I am just home from a remarkable evening with Joey Weisenberg and the Hadar Ensemble. The event -- performance would be the wrong word -- was beautiful. The room was set up in circles, with the ensemble in the middle and rows of chairs circling around them. And, rather than perform, Joey led the room in singing (and listening) together. I was impressed and moved. Joey has the remarkable ability to get 300 or so people singing together in a way that is inclusive, respectful, and powerful. Rather than the "look at me" approach so many Jewish music presenters have, Joey graciously shares the spotlight with the members of the Hadar Ensemble, and brings everyone in the room along for the ride.
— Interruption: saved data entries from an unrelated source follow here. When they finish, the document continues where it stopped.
Relaxed surfaces of AgZn2AlSe4 (I-42m)

Miller indices refer to the conventional cell with roughly a = 5.9 Å, c = 11.4 Å. A slab's termination, or an adsorbate's site, needn't be the most stable one. Unless it was free, the lattice is the bulk crystal's, which may come from another functional.

A (101) slab (4 Ag, 4 Al, 16 Se and 8 Zn atoms), relaxed in r2SCAN:
32
Lattice="5.8121 0 0 0 12.6206 0 0 0 24.7181" pbc="T T F"
Se 1.733 10.448 7.799
Se 4.371 4.534 7.85
Ag 0.053 12.204 8.068
Zn 3.136 3.014 9.041
Se 1.475 6.784 9.08
Zn 0.37 8.889 9.064
Se 4.056 0.692 9.301
Al 5.699 5.081 9.678
Al 2.833 11.272 9.747
Se 1.158 3.089 10.334
Se 4.216 9.38 10.352
Zn 2.862 7.34 11.007
Zn 5.745 1.089 11.101
Se 1.475 11.884 11.646
Se 4.484 5.655 11.684
Ag 2.832 3.708 12.248
Ag 5.738 9.869 12.47
Se 1.578 7.922 13.034
Se 4.381 1.694 13.072
Zn 2.839 12.489 13.618
Zn 5.768 6.238 13.711
Se 1.31 4.197 14.366
Se 4.064 10.488 14.384
Al 5.739 2.305 14.971
Al 2.793 8.497 15.04
Se 1.15 0.265 15.418
Se 4.381 6.794 15.638
Zn 3.276 4.689 15.655
Zn 0.229 10.564 15.677
Ag 2.959 1.374 16.65
Se 4.639 3.13 16.92
Se 1.465 9.043 16.868

A (101) slab with CO added as an adsorbate (8 Ag, 8 Al, 1 C, 1 O, 32 Se and 16 Zn atoms), relaxed in r2SCAN with the first 34 atoms held:
66
Lattice="11.6241 0 0 0 12.6206 0 0 0 24.7181" pbc="T T F"
Se 1.733 10.448 6.549
Se 7.545 10.448 6.549
Se 4.371 4.534 6.6
Se 10.183 4.534 6.6
Ag 0.053 12.204 6.818
Ag 5.865 12.204 6.818
Zn 3.136 3.014 7.791
Zn 8.948 3.014 7.791
Se 1.475 6.784 7.83
Se 7.287 6.784 7.83
Zn 0.37 8.889 7.814
Zn 6.182 8.889 7.814
Se 4.056 0.692 8.051
Se 9.869 0.692 8.051
Al 5.699 5.081 8.428
Al 11.511 5.081 8.428
Al 2.833 11.272 8.497
Al 8.645 11.272 8.497
Se 1.158 3.089 9.084
Se 6.97 3.089 9.084
Se 4.216 9.38 9.102
Se 10.028 9.38 9.102
Zn 2.862 7.34 9.757
Zn 8.674 7.34 9.757
Zn 5.745 1.089 9.851
Zn 11.557 1.089 9.851
Se 4.484 5.655 10.434
Se 10.296 5.655 10.434
Se 1.475 11.884 10.396
Se 7.287 11.884 10.396
Ag 2.832 3.708 10.998
Ag 8.644 3.708 10.998
Ag 5.738 9.869 11.22
Ag 11.55 9.869 11.22
Se 4.385 1.696 11.791
Se 10.21 1.687 11.839
Se 1.58 7.929 11.785
Se 7.394 7.922 11.797
Zn 2.848 12.507 12.347
Zn 8.666 12.479 12.358
Zn 5.762 6.235 12.475
Zn 11.566 6.259 12.457
Se 1.274 4.217 13.073
Se 7.106 4.188 13.137
Se 4.062 10.489 13.134
Se 9.9 10.508 13.153
Al 5.712 2.289 13.707
Al 11.577 2.319 13.731
Al 2.789 8.493 13.796
Al 8.625 8.511 13.795
Se 6.964 0.265 14.155
Se 1.297 0.375 14.219
Zn 3.226 4.637 14.376
Zn 9.086 4.687 14.407
Se 4.344 6.747 14.399
Se 10.194 6.795 14.396
Zn 6.07 10.562 14.377
Zn 0.307 10.732 14.374
Ag 8.776 1.379 15.377
Se 4.442 2.949 15.584
Se 7.268 9.045 15.609
Se 1.452 9.133 15.59
Se 10.454 3.131 15.673
Ag 3.343 0.64 15.834
C 3.821 11.725 17.149
O 4.11 10.98 17.944

A (101) slab (8 Ag, 8 Al, 32 Se and 16 Zn atoms), relaxed in r2SCAN with the first 34 atoms held:
64
Lattice="11.6241 0 0 0 12.6206 0 0 0 24.7181" pbc="T T F"
Se 1.733 10.448 6.549
Se 7.545 10.448 6.549
Se 4.371 4.534 6.6
Se 10.183 4.534 6.6
Ag 0.053 12.204 6.818
Ag 5.865 12.204 6.818
Zn 3.136 3.014 7.791
Zn 8.948 3.014 7.791
Se 1.475 6.784 7.83
Se 7.287 6.784 7.83
Zn 0.37 8.889 7.814
Zn 6.182 8.889 7.814
Se 4.056 0.692 8.051
Se 9.869 0.692 8.051
Al 5.699 5.081 8.428
Al 11.511 5.081 8.428
Al 2.833 11.272 8.497
Al 8.645 11.272 8.497
Se 1.158 3.089 9.084
Se 6.97 3.089 9.084
Se 4.216 9.38 9.102
Se 10.028 9.38 9.102
Zn 2.862 7.34 9.757
Zn 8.674 7.34 9.757
Zn 5.745 1.089 9.851
Zn 11.557 1.089 9.851
Se 4.484 5.655 10.434
Se 10.296 5.655 10.434
Se 1.475 11.884 10.396
Se 7.287 11.884 10.396
Ag 2.832 3.708 10.998
Ag 8.644 3.708 10.998
Ag 5.738 9.869 11.22
Ag 11.55 9.869 11.22
Se 4.381 1.694 11.823
Se 10.193 1.695 11.822
Se 1.579 7.923 11.785
Se 7.391 7.922 11.785
Zn 2.839 12.489 12.369
Zn 8.651 12.491 12.367
Zn 5.768 6.237 12.462
Zn 11.581 6.238 12.46
Se 1.311 4.197 13.117
Se 7.122 4.197 13.117
Se 4.064 10.489 13.135
Se 9.875 10.49 13.134
Al 5.738 2.306 13.723
Al 11.551 2.307 13.722
Al 2.793 8.497 13.791
Al 8.607 8.497 13.789
Se 1.149 0.265 14.169
Se 6.962 0.264 14.168
Zn 3.275 4.693 14.408
Zn 9.09 4.691 14.403
Se 4.382 6.796 14.388
Se 10.195 6.795 14.388
Zn 0.228 10.562 14.427
Zn 6.043 10.562 14.427
Ag 2.951 1.381 15.403
Ag 8.768 1.377 15.4
Se 1.463 9.041 15.617
Se 7.281 9.044 15.619
Se 4.637 3.132 15.67
Se 10.45 3.131 15.67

Of course, I'm sure it helps that 150 of the people there were participants in Machon Hadar's spiritual singing seminar which took place this week in NYC, and so were familiar with his nigunim. However, the feeling I had was that this would work pretty much the same if no one in the room, apart from the ensemble, knew his songs. It was that powerful.
This event, as well as Joey's book and recordings, all share a purpose. That is, they all seek to bring people in through music, to encourage group singing and listening, and connection with Judaism through music. It'd be a mistake to review one of these things separately, as they are all part of the same organic whole.
I wound up at this event when I received an invite to review Joey's new book "The Torah of Music" and attend this event marking its release. The sweetener was the copy of the latest Hadar Ensemble album "By The Waters of Babylon", which includes "Shochein Ad", a tune that I've been singing/playing since I first heard it. In fact, I wound up singing an acapella Bar Mitzvah in the city, and when the cantor broke into this melody, I was the only one in the "frum" group who knew it. The entire congregation, on the other hand, joined along immediately.
A little about the music. I mentioned that it wasn't klezmer. However, it is deeply Jewish. I'd describe it as American Jewish music, deeply rooted in Jewish and American folk traditions. If Stephen Foster wrote Jewish music, it might have sounded like this. Bits of Americana, Chassidus, and even some slight Carlebach influences blend together in an organic new yet mature sound that sounds much older than it is. The albums -- this is the sixth in the series -- are all recorded live in an old shul in Brooklyn where Joey served as Baal Tefilah for seven years. Buy the album to support the artist, but then watch the album on YouTube to see how involved everyone is as these tracks were laid down. Highlights include the afore-mentioned "Shochein Ad" which begins with a beautiful vocal taksim by Rabbi Yosef Goldman. I'm also partial to "Keil Adon" which features Deborah Saks Mintz, as well as Yigdal, which in Joey's setting is a six-minute-plus Americana-infused melody that really gets at the meaning of the words. In general, Joey's songs do that, and if there weren't words repeated in the song, I'd be using "Shochen Ad" in my shul. The whole album is excellent and well worth getting. It's worth checking out the earlier ones as well. Amazon has the album here:
Which brings me to the book... As with his recordings, Joey seeks to empower the kahal to come along with him on his musical journey. The book is his attempt to do just that, sharing Torah thoughts about song, the power of music, the importance of listening, and more. Especially notable is that Joey includes a large open library of texts with translations -- roughly half the book -- so that the reader can join in the process of exploring what Judaism has to say about music and personally engage with them. The 179 texts range include pesukim from Tanach, quotes from Mishna, Gemara, and Midrash, to writings by Rishonim, Mystical and Halachik Writings, Chassidic Torah, and more.
Before getting to the open library though, Joey discusses the connection between music and prophecy, the power of music, the importance of silence, and perhaps most importantly, the importance of listening and of joining together through song. In a gentle self-effacing way, through use of sources and personal vignettes, Joey shares his understanding of and belief in the power of music. The book is a useful resource for anyone interested in the power of music and Judaism.
Amazon has the book here:
Joey's approach serves as a model that anyone interested in creating serious, deep Jewish music should be aware of and be inspired by. He unites intellect and emotion to create warm, deep, and friendly inclusive Jewish music, and that's something we can use a lot more of.